Instructions for the task:
Please check each statement against the vignette on scaling furrr with AWS EC2. For each one, reply yes if it agrees with the vignette or no if it does not, and quote the exact words that decide it.
1. Computers rented through EC2 can only run Linux.
2. The instance will be based on an AMI that comes with software already loaded.
3. The vignette covers three ways to scale furrr with AWS EC2 instances.

Introduction

At some point, you might need to go beyond your local computer for increased performance and scalability. Luckily, because furrr depends on the future framework, this is still possible to accomplish with furrr. In this vignette, you will learn how to scale furrr with AWS EC2 instances in two ways:

  1. Running code remotely on a single EC2 instance
  2. Running code in parallel on multiple EC2 instances

AWS EC2? What?

If you know exactly what AWS EC2 is, and what AMIs are, feel free to skip this section! EC2 is Amazon’s Elastic Compute Cloud service. It is a way for people like you and me to essentially rent a computer (or multiple) in the cloud for a variable amount of time. The computer can be incredibly powerful, or really weak (and cheap!). It can run Linux or Windows. With furrr, we will run our code on these EC2 “instances” pre-loaded with R.

How do we get an instance pre-loaded with R? Great question. We will use an AMI. AMIs are “Amazon Machine Images”, in other words, a custom computer that already has software loaded onto it, rather than one that starts with nothing. A kind soul, Louis Aslett, keeps up-to-date RStudio AMIs on his website. We will use this for our instance.

At this point, I encourage you to look elsewhere for exactly how to set up an AWS instance based on this AMI. I have a blog post dedicated to this, located at my website blog.davisvaughan.com.

Entries shown:
Calculated properties

compound, space group, method, result
BaSrLaNbO6, P222, r2SCAN, "mh* (∥ a) 5.5 m_e; c-axis hole mass mh,c 5.8 m_e; hole effective mass along the b axis 6.9 m_e"
Fr2AgBi, Cmcm, r2SCAN shifted to the HSE06 gap + SOC, refractive index along the a axis at 589 nm 2.81; refractive index n along [010] at λ = 589 nm 4.12; refractive index n in the crystallographic c direction at λ = 589 nm 3.48
Sr2GaSnP, P21/m, r2SCAN+rVV10, "ε″ (interband, 3 eV) 9.4; ε″ (interband, 5 eV) 7.3"
ordered Na1.5Li1.5VF6, R-3c, r2SCAN+U, mean Na Bader volume 8.2 Å3; mean Li Bader volume 2.9 Å3; mean V Bader volume 7.7 Å3; mean F Bader volume 15.4 Å3
Ca2AuZn7, P-4m2, r2SCAN, "ε″ (interband, 3 eV) 4.3; ε″ (interband, 5 eV) 5.2"
ZrTiNi2Cu2Al2, P-4m2, r2SCAN, computed band gap 0.00 eV
Sr2Rh2Cu3, C2/m, r2SCAN, stiffness matrix element C11 116 GPa; stiffness matrix element C12 31.8 GPa; stiffness matrix element C13 35.1 GPa; stiffness matrix element C22 159 GPa; stiffness matrix element C23 77.3 GPa; stiffness matrix element C33 130 GPa
DyCuSi, P63/mmc, r2SCAN, 5d orbital population per Dy atom (occupied states) 2.2; band center ε_5d − EF of occupied Dy states -2.82 eV; 3d orbital population per Cu atom (occupied states) 9.7; band center ε_3d − EF of occupied Cu states -3.65 eV; 3p orbital population per Si atom (occupied states) 3.4; band center ε_3p − EF of occupied Si states -2.67 eV
C26H36B10O8, P-1, r2SCAN + SOC, SOC-induced valence-band spin splitting 0.00 meV; coefficient α of the SOC-induced valence-band spin splitting 0.00 eV Å; magnitude of the conduction-band spin splitting 0.00 meV; spin-splitting strength α in the conduction band 0.00 eV Å
La2RhGa12, P4/nbm, r2SCAN, worst-axis resistivity scaling figure of merit ρ0 × λ 79.1 ×10⁻¹⁶ Ω m²
La5Ir2Pt, Cmcm, r2SCAN, computed band gap 0.00 eV
YRhGa, Pnma, r2SCAN, 400–700 nm absorption cross section per volume of a sphere in water in the small-particle limit 16 μm²/μm³; 700–1350 nm absorption cross section per volume of a sphere in water in the small-particle limit 5.9 μm²/μm³
LaMoO4, C2/c, r2SCAN+U, ΔHf -2.87 eV atom⁻¹
SrRhPt, Imma, r2SCAN, "ε″ (interband, 0.5 eV) 38; ε″ (interband, 0.75 eV) 55; ε″ (interband, 1 eV) 47; ε″ (interband, 1.25 eV) 38; ε″ (interband, 1.5 eV) 35; ε″ (interband, 2 eV) 18"
Ba3PdIn3Sn2, P-62m, r2SCAN, 5p orbital population per Ba atom (occupied states) 6.0; band center ε_5p − EF of occupied Ba states -13.59 eV; 4d orbital population per Pd atom (occupied states) 9.4; band center ε_4d − EF of occupied Pd states -2.58 eV; 5s orbital population per In atom (occupied states) 1.3; band center ε_5s − EF of occupied In states -5.16 eV
ordered Hf0.5Ti0.5Fe, P4/mmm, r2SCAN, bulk modulus B 191 GPa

Solved problem:
1. No: "It can run Linux or Windows."
2. Yes: "a custom computer that already has software loaded onto it" and "We will use this for our instance."
3. No: "you will learn how to scale furrr with AWS EC2 instances in two ways"